▶ [AIM OF THE TASK]
According to the employment agreement excerpt, breach of the provisions of which sections of the Agreement counts as "Cause" under (D)(2)?

▶ [PROVIDED PASSAGE]
+--
Executive Employment Agreement | Page |
September 2024- CHRISTOPHER BOEVER |
(g) Definitions. For purposes of this Agreement, the following terms shall have the meanings set forth below:
(i) “Cause” means (A) the Executive’s willful failure to perform his/her duties (other than as such failure resulting from incapacity due to physical or mental illness) (B) fraud, gross negligence, recklessness, willful misconduct, or breach of fiduciary duty by the Executive in the performance of his/her duties; (C) an indictment or similar formal legal charge or a plea of guilty or nolo contendere by the Executive to a misdemeanor involving fraud, embezzlement, theft, other financial dishonesty, or moral turpitude that brings financial harm or embarrassment to the company, or a felony; (D)(1) the material breach by the Executive of this Agreement or (2) any breach by the Executive of the provisions of Sections 8 through 11 of this Agreement; or (E) unlawful conduct committed by the Executive which, in whole or in part, and following a reasonably thorough investigation by the Company or a third-party investigation firm, is determined by such third party based on credible evidence that the Executive cause the Company to have violated any policy of the Company or Stryve or any state law or federal law relating to prohibition on discrimination, retaliation, or unlawful harassment; or (F) the use of illegal drugs, substance abuse, or habitual insobriety that impacts the Executive’s performance or brings financial harm or embarrassment to the Company or Stryve.
+--
▶ [COLLECTED MATERIAL]

Neural-network predictions for known or invented materials

Calculations on a P monovacancy (VP) in GaCa2BaP3 (space group Cc) with ML-hybrid DFT (HSE06) (remark: further charges may be stable) yield a (+/0) CTL above the VBM of 1.41 eV. With ML-r2SCAN with HSE06 band edges, we obtain for the Pd self-interstitial (Pd_i) in BaPdP2O8 (space group R-3) (remark: further charges may be stable) a (+/0) CTL above the VBM of 2.33 eV. Calculations on the O self-interstitial (O_i) in C18H14N2O5 (space group Cmc21) with ML-hybrid DFT (HSE06) (remark: further charges may be stable) yield a (+/0) CTL above the VBM of 0.44 eV. With ML-r2SCAN with HSE06 band edges, we obtain for H at an interstitial site (H_i) in WO3 (space group P-1) (remark: further charges may be stable) a (+/0) CTL above the VBM of 2.96 eV. Calculations on the Ta self-interstitial (Ta_i) in TaAc3O7 (space group Cmcm) with ML-hybrid DFT (HSE06) (remark: further charges may be stable) yield a (+/0) CTL above the VBM of 4.17 eV. With ML-hybrid DFT (HSE06), we obtain for an O monovacancy (VO) in Y2Se3O12 (space group Pbcn) (remark: further charges may be stable) a (+/0) CTL above the VBM of 1.60 eV. With ML-r2SCAN with HSE06 band edges, we obtain for a Si monovacancy (VSi) in AgY3SiS7 (space group P63) (remark: further charges may be stable) a (+/0) CTL above the VBM of 1.15 eV. With ML-r2SCAN with HSE06 band edges, we obtain for a F monovacancy (VF) in BiOF (space group R-3m) (remark: further charges may be stable) a (+/0) CTL above the VBM of 3.35 eV. Calculations on an Al atom occupying a Zn lattice site (AlZn) in ZnSe (space group P63mc) with ML-hybrid DFT (HSE06) (remark: further charges may be stable) yield a (+/0) CTL above the VBM of 2.46 eV. Calculations on a F atom occupying an O lattice site (FO) in GaInZnO4 (space group R3m) with ML-r2SCAN with HSE06 band edges (remark: further charges may be stable) yield a (+/0) CTL above the VBM of 3.02 eV. Calculations on Sb on W's site in Pb3W2O9 (space group C2) with ML-r2SCAN with HSE06 band edges (remark: further charges may be stable) yield a (+/0) CTL above the VBM of 0.56 eV. Calculations on In on the Cu site (InCu) in In2AuCuS4 (space group Fmm2) with ML-hybrid DFT (HSE06) (remark: further charges may be stable) yield a (+/0) CTL above the VBM of 1.64 eV. With ML-r2SCAN+rVV10 with HSE06 band edges, we obtain for an In atom occupying a Cd lattice site (InCd) in Cd3MgTe4 (space group P-43m) (remark: further charges may be stable) a (+/0) CTL above the VBM of 1.93 eV. With ML-DD-RSH-CAM, we obtain for a vanadium monovacancy (v_V) in Ti2Pt2SbV (space group Pm) (remark: further charges may be stable) a (+/0) CTL above the VBM of 0.42 eV. Calculations on a Ni atom occupying an Ag lattice site (NiAg) in SbAgS2 (space group Pnma) with ML-hybrid DFT (HSE06) (remark: further charges may be stable) yield a (+/0) CTL above the VBM of 0.84 eV. With ML-hybrid DFT (HSE06), we obtain for an O atom occupying a Zn lattice site (OZn) in Zn2SeS (space group P3m1) (remark: further charges may be stable) a (+/0) CTL above the VBM of 0.39 eV.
+--
▶ [WRITTEN SOLUTION]
Sections 8 through 11